The promissory note was further extended to May 1, 2009 and we agreed to
make payments on the principal of $50,000 by February 15, 2009; repay a
further $100,000 by May 1, 2009; issue 3,000 shares of our common stock
as interest and additional issuance of 20,040 shares of our common stock
for additional compensation.  All the terms of the amended agreement
have been complied with.  The remaining $100,000 plus accrued interest
is convertible at NSC's option at $2.00 per share on or before May 1,
2010. Pursuant to EITF 06-6, the modification of the Note agreement was
not treated as an extinguishment but rather reduced the carrying amount
of the debt through an adjustment to the note discounts, with a
corresponding increase in APIC.

Questions on the material
1. State the price per share at which the remaining $100,000 plus accrued interest is convertible, according to the passage on the promissory note.
2. List every different calendar date that appears in the passage on the promissory note, giving each one once.

Dataset content
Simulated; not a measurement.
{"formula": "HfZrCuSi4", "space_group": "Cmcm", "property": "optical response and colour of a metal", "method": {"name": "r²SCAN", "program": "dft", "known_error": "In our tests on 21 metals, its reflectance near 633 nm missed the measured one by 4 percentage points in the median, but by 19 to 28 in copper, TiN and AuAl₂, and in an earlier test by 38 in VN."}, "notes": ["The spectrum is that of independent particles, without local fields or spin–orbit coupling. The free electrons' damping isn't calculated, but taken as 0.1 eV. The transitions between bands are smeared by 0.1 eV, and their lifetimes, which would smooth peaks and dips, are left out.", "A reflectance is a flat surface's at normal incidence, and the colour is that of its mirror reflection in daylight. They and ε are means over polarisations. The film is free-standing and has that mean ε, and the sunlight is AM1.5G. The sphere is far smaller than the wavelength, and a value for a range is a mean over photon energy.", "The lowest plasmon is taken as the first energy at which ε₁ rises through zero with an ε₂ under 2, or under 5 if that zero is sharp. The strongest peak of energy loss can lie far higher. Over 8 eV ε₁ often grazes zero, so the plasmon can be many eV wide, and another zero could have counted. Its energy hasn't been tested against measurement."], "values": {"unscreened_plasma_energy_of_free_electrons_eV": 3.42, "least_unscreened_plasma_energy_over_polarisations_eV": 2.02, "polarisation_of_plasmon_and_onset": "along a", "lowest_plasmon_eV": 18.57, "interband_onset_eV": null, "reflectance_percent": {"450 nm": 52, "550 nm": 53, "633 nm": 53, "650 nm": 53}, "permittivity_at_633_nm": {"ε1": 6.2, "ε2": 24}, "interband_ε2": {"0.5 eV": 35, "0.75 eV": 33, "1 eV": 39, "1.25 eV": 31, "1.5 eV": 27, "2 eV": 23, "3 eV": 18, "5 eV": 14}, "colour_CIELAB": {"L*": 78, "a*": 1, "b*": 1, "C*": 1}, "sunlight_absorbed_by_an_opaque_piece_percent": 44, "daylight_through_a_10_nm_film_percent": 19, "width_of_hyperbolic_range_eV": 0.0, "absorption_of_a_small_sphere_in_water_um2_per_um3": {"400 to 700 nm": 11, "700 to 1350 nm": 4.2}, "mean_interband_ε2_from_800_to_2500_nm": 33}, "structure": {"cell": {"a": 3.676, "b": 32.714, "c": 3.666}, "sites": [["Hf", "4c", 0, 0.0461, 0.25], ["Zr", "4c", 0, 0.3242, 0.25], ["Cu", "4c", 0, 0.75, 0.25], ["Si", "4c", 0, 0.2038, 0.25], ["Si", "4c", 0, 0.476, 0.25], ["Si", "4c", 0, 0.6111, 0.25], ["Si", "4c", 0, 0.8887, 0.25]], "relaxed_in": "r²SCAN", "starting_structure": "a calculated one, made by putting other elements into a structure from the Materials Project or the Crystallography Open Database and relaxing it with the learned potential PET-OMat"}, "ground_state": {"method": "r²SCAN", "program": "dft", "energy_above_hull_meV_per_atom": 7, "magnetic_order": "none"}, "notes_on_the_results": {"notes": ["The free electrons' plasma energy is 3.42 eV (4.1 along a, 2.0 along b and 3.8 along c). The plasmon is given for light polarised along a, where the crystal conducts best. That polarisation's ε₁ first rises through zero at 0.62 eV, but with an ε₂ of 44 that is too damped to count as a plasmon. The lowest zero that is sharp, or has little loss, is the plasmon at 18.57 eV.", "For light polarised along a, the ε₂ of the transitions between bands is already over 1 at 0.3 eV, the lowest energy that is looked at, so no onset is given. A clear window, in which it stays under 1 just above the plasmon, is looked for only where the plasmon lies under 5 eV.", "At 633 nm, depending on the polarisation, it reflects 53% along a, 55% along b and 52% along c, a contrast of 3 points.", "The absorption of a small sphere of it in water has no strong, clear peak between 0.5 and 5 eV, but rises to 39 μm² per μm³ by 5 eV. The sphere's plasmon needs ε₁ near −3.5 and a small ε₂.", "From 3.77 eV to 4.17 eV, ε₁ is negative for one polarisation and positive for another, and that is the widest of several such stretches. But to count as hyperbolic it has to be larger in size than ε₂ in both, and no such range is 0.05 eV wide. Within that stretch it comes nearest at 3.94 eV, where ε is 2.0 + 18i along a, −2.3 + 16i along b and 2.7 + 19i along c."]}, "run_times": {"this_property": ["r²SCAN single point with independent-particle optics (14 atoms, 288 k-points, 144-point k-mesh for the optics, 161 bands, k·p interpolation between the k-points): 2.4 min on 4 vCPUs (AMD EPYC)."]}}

Results of the tasks
1. $2.00 per share

2.
- May 1, 2009
- February 15, 2009
- May 1, 2010